The Sunday chicken pie from the 1941 IODE Fort Monckton cookbook is exactly what it sounds like: a rich, vegetable-studded filling under a thick, buttery pastry lid. This was the meal that marked the end of the week in New Brunswick homes.

Source: IODE Fort Monckton Cook Book, Moncton NB, 1941

Ingredients

  • 3–4 lbs chicken pieces, or 1 stewing hen
  • 3 cups chicken broth (from cooking the bird)
  • 3 medium carrots, sliced
  • 2 stalks celery, sliced
  • 1 medium onion, diced
  • 1 cup frozen or fresh peas
  • 4 tbsp butter
  • 4 tbsp flour
  • ½ cup cream or whole milk
  • Salt, pepper, and savory to taste
  • Pastry for a single top crust

Instructions

  1. Simmer chicken in salted water until very tender (1–2 hours for a stewing hen, 45 min for parts).
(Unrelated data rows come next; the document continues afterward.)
{"formula": "Zr2NiSn", "sg": "P21/m", "xc": "DFT-r2SCAN", "volume per atom [A^3/atom]": 20.0}
{"formula": "Tl2ScCl5", "sg": "Cmcm", "xc": "r2SCAN+rVV10", "volume per atom [A^3/atom]": 33.4}
{"formula": "BaSe3", "sg": "P2_12_12, #18", "xc": "r2SCAN+rVV10", "volume per atom [A^3/atom]": 30.1, "observed": "BaSe3 (P-421m): volume = 28.15 Å³/atom (diffraction)"}
{"formula": "Ba(IO3)2·H2O", "sg": "C2/c", "xc": "DFT-r2SCAN", "volume per atom [A^3/atom]": 15.0, "observed": "volume = 14.91 Å³/atom (diffraction)"}
{"formula": "Cs2LaAcO4", "sg": "P2/m, #10", "xc": "DFT-r2SCAN", "volume per atom [A^3/atom]": 22.1}
{"formula": "cubic perovskite AgMgF3", "sg": "Pm-3m, #221", "xc": "DFT-r2SCAN", "volume per atom [A^3/atom]": 12.0}
{"formula": "Sb8S3", "sg": "R-3m, #166", "xc": "r2SCAN+rVV10", "volume per atom [A^3/atom]": 27.8}
{"formula": "Bi2NiTcO6", "sg": "P21/c", "xc": "r2SCAN+U", "volume per atom [A^3/atom]": 12.3}
{"formula": "FrCuInF6", "sg": "Imma, #74", "xc": "DFT-r2SCAN", "volume per atom [A^3/atom]": 17.2}
{"formula": "Na2MgSiSe4", "sg": "I-4", "xc": "r2SCAN+rVV10", "volume per atom [A^3/atom]": 26.0}
{"formula": "InVMo2O8", "sg": "P-3m1, #164", "xc": "r2SCAN+U", "volume per atom [A^3/atom]": 17.0}
{"formula": "PdPtCuSn", "sg": "F-43m, #216", "xc": "DFT-r2SCAN", "volume per atom [A^3/atom]": 15.5}
{"formula": "CsSrTaO4", "sg": "P2_1/m, #11", "xc": "DFT-r2SCAN", "volume per atom [A^3/atom]": 22.5}
{"formula": "K2BaMnBr6", "sg": "P2_1/c, #14", "xc": "r2SCAN+U+rVV10", "volume per atom [A^3/atom]": 33.6}
{"formula": "NiCu4ZnAl2", "sg": "P4/mmm", "xc": "DFT-r2SCAN", "volume per atom [A^3/atom]": 12.1}
{"formula": "CsLiUF8", "sg": "I-4, #82", "xc": "DFT-r2SCAN", "volume per atom [A^3/atom]": 17.8}
{"formula": "K5Co2O4", "sg": "P-1, #2", "xc": "DFT-r2SCAN", "volume per atom [A^3/atom]": 20.2}
{"formula": "Ta7Mo", "sg": "Cmmm", "xc": "DFT-r2SCAN", "volume per atom [A^3/atom]": 17.7}
{"formula": "CsLiPaSe3", "sg": "Cmcm", "xc": "r2SCAN+rVV10", "volume per atom [A^3/atom]": 30.3}
{"formula": "Ag3TaTe4", "sg": "P-43m, #215", "xc": "r2SCAN+rVV10", "volume per atom [A^3/atom]": 32.0}
{"formula": "Ni5SnSb", "sg": "P4/mmm, #123", "xc": "DFT-r2SCAN", "volume per atom [A^3/atom]": 13.9}
{"formula": "K(NH3)2Cl", "sg": "C2/c", "xc": "r2SCAN+rVV10", "volume per atom [A^3/atom]": 11.2}
{"formula": "CsCuPo", "sg": "C2/m, #12", "xc": "r2SCAN+rVV10", "volume per atom [A^3/atom]": 36.2}
{"formula": "Hf3Zr3RhSb2", "sg": "P-62m, #189", "xc": "DFT-r2SCAN", "volume per atom [A^3/atom]": 21.4}
{"formula": "VWMnCo9", "sg": "R3m, #160", "xc": "DFT-r2SCAN", "volume per atom [A^3/atom]": 11.4}
{"formula": "Sr3Cu4Zn4", "sg": "Immm, #71", "xc": "DFT-r2SCAN", "volume per atom [A^3/atom]": 21.3}
{"formula": "ScMn2B2", "sg": "I4/mmm, #139", "xc": "DFT-r2SCAN", "volume per atom [A^3/atom]": 11.0}
{"formula": "La4Cu2Sn5", "sg": "C2/m", "xc": "DFT-r2SCAN", "volume per atom [A^3/atom]": 27.0}
{"formula": "ScZr5", "sg": "P-62m", "xc": "DFT-r2SCAN", "volume per atom [A^3/atom]": 23.6}
{"formula": "CrSbO2F6", "sg": "P-1", "xc": "r2SCAN+U+rVV10", "volume per atom [A^3/atom]": 12.6}
{"formula": "CsBa2PuO5", "sg": "Immm, #71", "xc": "r2SCAN+U", "volume per atom [A^3/atom]": 20.0}
{"formula": "BaAcAlSe4", "sg": "P21/m", "xc": "r2SCAN+rVV10", "volume per atom [A^3/atom]": 29.7}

Remove chicken, cool, and shred the meat. Reserve 3 cups of broth.
  2. Cook carrots, celery, and onion in the broth until just tender. Drain vegetables, reserving broth.
  3. Make the sauce: melt butter in a saucepan, stir in flour, cook 2 minutes. Whisk in broth and cream gradually. Cook until thick and smooth. Season with salt, pepper, and savory.
  4. Combine shredded chicken, cooked vegetables, and peas in a deep baking dish. Pour sauce over to cover.
  5. Top with pastry, crimp the edges, and cut a few steam vents.
  6. Bake at 400°F (200°C) for 25–30 minutes until crust is deep golden.